Document text –
§
Typically you'd use imshow or pcolormesh for this.

For example:

import numpy as np
import matplotlib.pyplot as plt

n_points = 10
aa = np.linspace(-5, 5, n_points)
bb = np.linspace(-1.5, 1.5, n_points)

def cost(a, b):
    return a + b

z = []
for a in aa:
    for b in bb:
        z.append(cost(a, b))

z = np.reshape(z, [len(aa), len(bb)])

fig, ax = plt.subplots()
im = ax.pcolormesh(aa, bb, z)
fig.colorbar(im)

ax.axis('tight')
plt.show()

enter image description here

However, it would be better to write your example code as:

import numpy as np
import matplotlib.pyplot as plt

n_points = 10
a = np.linspace(-5, 5, n_points)
b = np.linspace(-1.5, 1.5, n_points)
a, b = np.meshgrid(b, a)

z = a + b # Vectorize your cost function

fig, ax = plt.subplots()
im = ax.pcolormesh(a, b, z)
fig.colorbar(im)

ax.axis('tight')
plt.show()
§
Task description –
Answer these questions from the text above on plotting with pcolormesh.
1. Which two functions does the opening sentence say you'd typically use?
2. In the first code example, what value is n_points set to?
3. In the second code example, what does the comment on the line that sets z say?

Records –
§
Crystal record: TaVSi2As2 (P4mm)

The starting structure is a calculated one from the Open Quantum Materials Database.

Our DFT code relaxed the cell in r2SCAN, with our DFT code's soft PAW datasets, plane waves to 500 eV, Gaussian smearing of 0.1 eV. A copy was also relaxed with the hybrid HSE06 (our DFT code), PBEsol (VASP) and the machine-learned potential PET-OMAD-S.

Computing times, on virtual CPUs of a shared Intel Xeon server
Method | k-points | One run
r2SCAN (our DFT code) | 12×12×5 | 2.3 min on 1 CPU
r2SCAN (VASP) | 12×12×5 | not given
PBEsol (VASP) | 12×12×5 | not given
r2SCAN-L (VASP) | 12×12×5 | not given
r2SCAN+SOC (our DFT code) | 12×12×5 | 6.6 min on 1 CPU
N12-SX (VASP) | 10×10×4 | not given
HSE06 (our DFT code) | 10×10×4 | 4.1 min on 4 CPUs
PET-OMAD-S | n/a | under 1 s on 1 CPU
PBEsol+DMFT (w2dynamics) | 10×10×4 | not given
One run is the wall time to compute the 6-atom cell from scratch, at fixed geometry with those k-points, plus any analysis of its bands, orbitals and charges, which differs between methods. N12-SX (VASP) takes its exact exchange from every second k-point along each axis. DMFT's k-points and times are for primitive cells, which can have fewer atoms, and one run covers its bands and all the iterations of its loop.

HSE06 tends to make a metal's bands too wide and its moments too large, so a GGA is often nearer to measurement. The density of states is a broadened average over interpolated bands, and can be 20% or more from the value at the Fermi level itself.

Property | Method and value
Formation energy (eV/atom) | r2SCAN gives −0.498, HSE06 gives −0.573, PBEsol gives −0.549, PET-OMAD-S gives −0.552
Volume per atom (Å³) | r2SCAN gives 15.18, HSE06 gives 14.96, PBEsol gives 14.94, PET-OMAD-S gives 14.96
Bulk modulus (GPa) | PET-OMAD-S gives 156
Density of states at E_F (states/eV per atom) | r2SCAN gives 0.23, HSE06 gives 0.16, PBEsol gives 0.26

It has no band gap in r2SCAN, and the states at the Fermi level are mainly V d and Ta d. It has none in N12-SX or HSE06 either. Dynamical mean-field theory (PBEsol+DMFT in w2dynamics; U = 4.9 eV and J = 0.64 eV on V d; a static U of 2 eV on As p) describes the paramagnet at 600 K. Such results depend on U and J, and some true Mott insulators stay metals. The paramagnet is a Fermi liquid. It has a mass enhancement of 1.1 and no large unscreened d moment.

At 0 K, PET-OMAD-S finds no imaginary vibration in a supercell of 24 atoms.

The crystal is tetragonal (P4mm). Its primitive cell in POSCAR format:
TaVSi2As2
1.0
0 -2.4368 2.4368
0 2.4368 2.4368
-7.6683 0 0
Si V As Ta
2 1 2 1
Direct
0.5 0 0.7373
0 0.5 0.7373
0.5 0.5 0.4932
0 0 0.3693
0.5 0.5 0.1418
0 0 0.0004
Cr2NbC3 (P-3m1)

This crystal was built from Ta2VC3 (P-3m1; itself made from TaC by substitution) by replacing V by Nb, then replacing Ta by Cr.

Method
The geometry is from PBE (GPAW, 550 eV cutoff) under symmetry constraints. Values from the machine-learned potential SevenNet-0 follow a separate relaxation.

Computing times, on virtual CPUs of a shared server
Method | k-points | Work | Runs | Total CPU time
PBE (GPAW) | 12×12×5 | 5 cells of 6 atoms, relaxed | 31 | 2.2 h
SevenNet-0 | n/a | 5 cells of 6 atoms, relaxed, some with phonons and elastic constants | 101 | 0.8 min
This crystal was computed as one of a series. A total includes any relaxation, mostly from another method's geometry, and further runs for band edges, spin states, other properties or references, whose cells and meshes can differ.

The formation energy's elemental references include diamond-cubic C. The density of states is a broadened average over interpolated bands, and can be 20% or more from the value at the Fermi level itself. Bulk Cr2NbC3 was computed with parallel spins. At its relaxed geometry under PBE, the lower of two antiparallel starts ends about 20 meV per magnetic atom higher, and no other order was tried.

Structure
{"space_group": "P-3m1 (No. 164)", "abc_angstrom": [3.044, 3.044, 7.146], "angles": [90, 90, 120], "sites": [["C", "2d", 0.3333, 0.6667, 0.3147], ["C", "1a", 0, 0, 0], ["Nb", "1b", 0, 0, 0.5], ["Cr", "2d", 0.6667, 0.3333, 0.1597]]}

Properties
Property | Method and value
Formation energy (eV/atom) | PBE gives −0.096, SevenNet-0 gives −0.094
Spin moment per atom (μB) | PBE gives 0.47
Volume per atom (Å³) | PBE gives 9.56, SevenNet-0 gives 9.44
Bulk modulus (GPa) | SevenNet-0 gives 306
Density of states at E_F (states/eV per atom) | PBE gives 0.79

It has no band gap in PBE, and the states at the Fermi level are mainly Cr d.

Stability
At 0 K, SevenNet-0 finds it unstable, with imaginary vibration in a supercell of 24 atoms (down to 54i cm⁻¹).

Computed properties of W2Co3Ni2 (I4mm)

W2Co3Ni2 was built from Fe2Co3Ni2 (Fmm2; itself made from Fe by substitution) by replacing Fe by W.

How was it computed?
We optimised the atoms and lattice with plane-wave PBE, keeping the symmetry. We then ran r2SCAN on the result. For comparison we relaxed it with the machine-learned potential PET-OMat-S.

Computing times, on virtual CPUs of a shared Intel Xeon (Granite Rapids) server
Method | k-points | One run
PBE | 14×14×14 | 94 s on 16 CPUs
r2SCAN | 14×14×14 | 4.7 min on 8 CPUs
PET-OMat-S | n/a | under 1 s on 1 CPU
One run is the wall time to compute the 7-atom cell from scratch, at fixed geometry with those k-points, plus any analysis of its bands, orbitals and charges, which differs between methods.

The density of states is a broadened average over interpolated bands, and can be 20% or more from the value at the Fermi level itself. Bulk W2Co3Ni2 was computed with parallel spins. At its relaxed geometry under PBE, the lower of two antiparallel starts ends within 15 meV per magnetic atom, so the true order is left open.

Where are the atoms?
{"space_group": "I4mm (No. 107)", "abc_angstrom": [2.644, 2.644, 24.957], "angles": [90, 90, 90], "sites": [["W", "2a", 0, 0, 0.8477], ["W", "2a", 0, 0, 0.4397], ["Co", "2a", 0, 0, 0.0133], ["Co", "2a", 0, 0, 0.5776], ["Co", "2a", 0, 0, 0.1414], ["Ni", "2a", 0, 0, 0.7062], ["Ni", "2a", 0, 0, 0.2741]]}

What does the calculation predict?
Property | PBE | PET-OMat-S | r2SCAN
Formation energy (eV/atom) | 0.085 | 0.092 | n/a
Spin moment per atom (μB) | 0.73 | n/a | 0.85
Volume per atom (Å³) | 12.46 | 12.41 | n/a
Bulk modulus (GPa) | n/a | 223 | n/a
Density of states at E_F (states/eV per atom) | 1.05 | n/a | 0.93

It has no band gap in PBE, and the states at the Fermi level are mainly Co d and Ni d. The force field EAM has no result, as it relaxes the crystal to another structure.

What is known of its stability?
At 0 K, PET-OMat-S finds no imaginary vibration at the zone centre. In PBE it is unstable against its elements.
Computed properties of FeBC (P-6m2)

The starting structure is that of MgB2 (P6/mmm), with half of the B replaced by C and Mg replaced by Fe in one ordered arrangement.

Structure relaxed by PBE in the program GPAW. Also run on that structure: r2SCAN (VASP) and all-electron LDA (FLEUR). Relaxed separately: the machine-learned potential MACE-MPA-0.

Computing times, on virtual CPUs of a shared server
Method | k-points | One run
PBE (GPAW) | 16×16×10 | 2 min on 2 CPUs
LDA (FLEUR) | 16×16×10 | not given
r2SCAN (VASP) | 16×16×10 | not given
MACE-MPA-0 | n/a | under 1 s on 1 CPU
One run is the wall time to compute the 3-atom cell from scratch, at fixed geometry with those k-points, plus any analysis of its bands, orbitals and charges, which differs between methods.

A machine-learned potential finds that this structure, once disturbed, distorts and gains at least 105 meV per atom. The density of states is a broadened average over interpolated bands, and can be 20% or more from the value at the Fermi level itself. The formation energy's elemental references include diamond-cubic C. The Fermi velocity is from interpolated bands, which at times puts it 10 to 20% too low. Bulk FeBC was computed with parallel spins. At its relaxed geometry under PBE, the lower of two antiparallel starts ends about 45 meV per magnetic atom higher, and no other order was tried.

Property | PBE | MACE-MPA-0 | r2SCAN | LDA
Formation energy (eV/atom) | 0.169 | 0.229 | n/a | n/a
Spin moment per atom (μB) | 0.91 | n/a | 0.95 | 0.88
Volume per atom (Å³) | 7.96 | 8.08 | n/a | n/a
Density of states at E_F (states/eV per atom) | 0.30 | n/a | 0.21 | 0.41
Mean Fermi velocity (10⁵ m/s) | 4.0 | n/a | 4.5 | 3.5

It has no band gap in PBE, and the states at the Fermi level are mainly Fe d.

At 0 K, MACE-MPA-0 finds it unstable, with imaginary vibration at the zone centre (down to 146i cm⁻¹). In PBE it is unstable against its elements.

{"space_group": "P-6m2 (No. 187)", "abc_angstrom": [2.734, 2.734, 3.69], "angles": [90, 90, 120], "sites": [["B", "1f", 0.6667, 0.3333, 0.5], ["C", "1d", 0.3333, 0.6667, 0.5], ["Fe", "1a", 0, 0, 0]]}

Computed properties of Li4Ga4SSe7 (P3m1)

Li4Ga4SSe7 was built from In4Ga4SSe7 (P3m1; itself made from InSe by substitution) by replacing In by Li.

Method
r2SCAN+D3(BJ): meta-GGA DFT (VASP), gave the structure
PBE+D3(BJ): plane-wave DFT (GPAW), relaxed for itself
vdW-DF-cx: plane-wave DFT (VASP), at the r2SCAN+D3(BJ) geometry

Computing times, on virtual CPUs of a shared server
Method | k-points | One run
r2SCAN+D3(BJ) (VASP) | 9×9×1 | not given
r2SCAN+D3(BJ) (GPAW) | 9×9×1 | 5.5 min on 8 CPUs
PBE+D3(BJ) (GPAW) | 9×9×1 | 96 s on 4 CPUs
vdW-DF-cx (VASP) | 9×9×1 | not given
r2SCAN (VASP) | 9×9×1 | not given
One run is the wall time to compute the 16-atom cell from scratch, at fixed geometry with those k-points, plus any analysis of its bands, orbitals and charges, which differs between methods.

An atom moved by 1.5 Å as the cell relaxed, so its bonds may not be those that it was built with. A machine-learned potential finds that this structure, once disturbed, distorts and gains at least 238 meV per atom. The density of states is a broadened average over interpolated bands, and can be 20% or more from the value at the Fermi level itself. The formation energy's elemental references include the S8 molecule.

Structure
Trigonal, P3m1 (No. 156), with a = 3.734 Å, c = 26.545 Å
S 1b (1/3, 2/3, 0.4396)
Ga 1c (2/3, 1/3, 0.3955), 1b (1/3, 2/3, 0.1091), 1c (2/3, 1/3, 0.8914), 1b (1/3, 2/3, 0.6058)
Se 1b (1/3, 2/3, 0.3206), 1c (2/3, 1/3, 0.0598), 1c (2/3, 1/3, 0.1827), 1b (1/3, 2/3, 0.8177), 1c (2/3, 1/3, 0.5567), 1c (2/3, 1/3, 0.6797), 1b (1/3, 2/3, 0.9407)
Li 1b (1/3, 2/3, 0.2213), 1c (2/3, 1/3, 0.2821), 1b (1/3, 2/3, 0.7182), 1c (2/3, 1/3, 0.7791)

Properties
Method | Formation energy (eV/atom) | Volume per atom (Å³) | Density of states within 0.4 eV of E_F (states/eV per atom)
r2SCAN+D3(BJ) | −0.627 | 20.04 | 0.11
PBE+D3(BJ) | −0.551 | 19.79 | 0.20
vdW-DF-cx | n/a | n/a | 0.19

It has no band gap in r2SCAN+D3(BJ), and the states at the Fermi level are mainly Se p and Ga s.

NiSnSe (P213)

This crystal was derived from PtSnSe (P213) by replacing Pt by Ni.

Method
PBE: plane-wave DFT (VASP), gave the structure
MACE-MPA-0: machine-learned potential, relaxed for itself

Computing times, on virtual CPUs of a shared server
Method | k-points | One run
PBE (VASP) | 5×5×5 | 3.4 min on 1 CPU
MACE-MPA-0 | n/a | under 1 s on 1 CPU
One run is the wall time to compute the 12-atom cell from scratch, at fixed geometry with those k-points, plus any analysis of its bands, orbitals and charges, which differs between methods.

The density of states is a broadened average over interpolated bands, and can be 20% or more from the value at the Fermi level itself. The properties listed below are for a state with no moment on Ni.

Structure
The crystal is cubic (P213). Its primitive cell in POSCAR format:
NiSnSe
1.0
6.1099 0 0
0 6.1099 0
0 0 6.1099
Se Sn Ni
4 4 4
Direct
0.1305 0.8695 0.3695
0.8695 0.3695 0.1305
0.3695 0.1305 0.8695
0.6305 0.6305 0.6305
0.8704 0.1296 0.6296
0.1296 0.6296 0.8704
0.6296 0.8704 0.1296
0.3704 0.3704 0.3704
0.5156 0.4844 0.9844
0.4844 0.9844 0.5156
0.9844 0.5156 0.4844
0.0156 0.0156 0.0156

Properties
Method | Formation energy (eV/atom) | Volume per atom (Å³) | Bulk modulus (GPa) | Density of states within 0.4 eV of E_F (states/eV per atom)
PBE | −0.338 | 19.01 | n/a | 0.37
MACE-MPA-0 | −0.322 | 18.90 | 89 | n/a

It has no band gap in PBE, and the states at the Fermi level are mainly Ni d and Se p.

Stability
At 0 K, MACE-MPA-0 finds no imaginary vibration at the zone centre.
Orthorhombic AuHg2InS4 from first principles

This crystal was built from CuHg2InS4 (Pmn21) by replacing Cu by Au.

Structure relaxed by r2SCAN in our DFT code. Also run on that structure: the hybrid HSE06 (VASP). Relaxed separately: PBEsol (our DFT code).

Computing times, on virtual CPUs of a shared AMD EPYC server
Method | k-points | One run
r2SCAN (our DFT code) | 3×4×4 | 2.3 min on 1 CPU
r2SCAN (VASP) | 3×4×4 | not given
PBEsol (our DFT code) | 3×4×4 | 72 s on 1 CPU
r2SCAN+SOC (our DFT code) | 3×4×4 | 2.7 min on 4 CPUs
LMBJ (VASP) | 3×4×4 | not given
HSE06 (VASP) | 2×2×2 | not given
r2SCANh+SOC (our DFT code) | 2×2×2 | 3.2 min on 6 CPUs
One run is the wall time to compute the 16-atom cell from scratch, at fixed geometry with those k-points, plus any analysis of its bands, orbitals and charges, which differs between methods.

An atom moved by 0.9 Å as the cell relaxed, so its bonds may not be those that it was built with. Spin-orbit coupling is left out of the properties listed below, though the crystal holds Hg. The formation energy's elemental references include the S8 molecule.

The crystal is orthorhombic (Pmn21). Its primitive cell in extended XYZ format, in Å:
16
Lattice="8.4245 0 0 0 7.1452 0 0 0 6.7482" pbc="T T T"
S 0 5.797 2.591
S 4.212 1.348 5.965
S 0 1.403 5.697
S 4.212 5.742 2.323
S 2.062 4.993 5.884
S 2.15 2.152 2.51
S 6.363 4.993 5.884
S 6.274 2.152 2.51
Au 0 6.802 0.495
Au 4.212 0.343 3.869
In 0 1.089 3.17
In 4.212 6.056 6.544
Hg 2.181 4.49 3.412
Hg 2.031 2.655 0.038
Hg 6.244 4.49 3.412
Hg 6.393 2.655 0.038

Band gap (eV): r2SCAN gives 1.16, HSE06 gives 1.71, PBEsol gives 0.87
Formation energy (eV/atom): r2SCAN gives −0.341, PBEsol gives −0.254
Volume per atom (Å³): r2SCAN gives 25.39, PBEsol gives 24.47
Harmonic-mean electron mass (m_e): r2SCAN gives 0.315

In r2SCAN the gap is indirect.

At 0 K, PBEsol finds no imaginary vibration at the zone centre, though the machine-learned potential MACE-MPA-0+D3(BJ) finds a vibration that is very soft or unstable.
§
Solution for this task –
1. The opening sentence names imshow and pcolormesh.
2. It is set to 10.
3. The comment says "Vectorize your cost function".